Jordana Narin is a college sophomore. Her youth and
inexperience notwithstanding, she has written any impressive essay for
the New York Times.
Aptly published in the Modern Love series, Narin’s essay
shows what happens when young people live their lives as though they are living
in a philosopher’s fiction.
It’s about the wages of ideology, when ideology defines your
life plan.
In her essay Narin recounts and analyzes her attempts to make
sense of a relationship that isn’t really a relationship.
What happens to two young people when they go bump in the
night, have feelings for each other, spend quality time with each other, dream about each other but
refuse to pin a label on their relationship?
They are not boyfriend and girlfriend; they are not fiancés;
they are not husband and wife; they are not even master and mistress, lover and
concubine.
Narin calls the man in her life “my Jeremy” and explains that
many college students have forged similar non-relationships.
If human beings are social beings, the absence of a label
dehumanizes the individuals involve. Refusing to affix a label to their
relationship, refusing to define their roles, rejecting any rules that would
order their connection, a couple suffers as their relationship, Narin explains,become
inchoate, amorphous and bizarre.
Ironically, the people involved also become incapable of expressing feelings,
affirming their connection or establishing a commitment.

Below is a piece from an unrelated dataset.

Computed values

vdW-DF2 run on HfIrSn in F-43m finished: enthalpy of formation = -0.6 eV/atom
MS2 run on L12 CrPt3 in Pm-3m, +1.5% biaxial strain in the (110) plane finished: volume = 15 Å³/atom [measured: unstrained CrPt3 (Pm-3m): volume = 14.52 Å³/atom (diffraction)]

Those who proclaim the transcendent virtue of expressing
feelings and who never really offer an ethical principle that would guide
people to expressing feelings properly, at the right time, in the right place,
to the right person, in the right way, in the right circumstances are less
attuned to human reality than is a college sophomore.
If you do not know who you are, with whom you are involved,
the nature of your relationship, the duties and obligations that pertain to it…
you will find that your feelings, such as they are, become inexpressible.
If you do not know who are and with whom you are connected your feelings will
not be grounded. You will feel that they are not really yours.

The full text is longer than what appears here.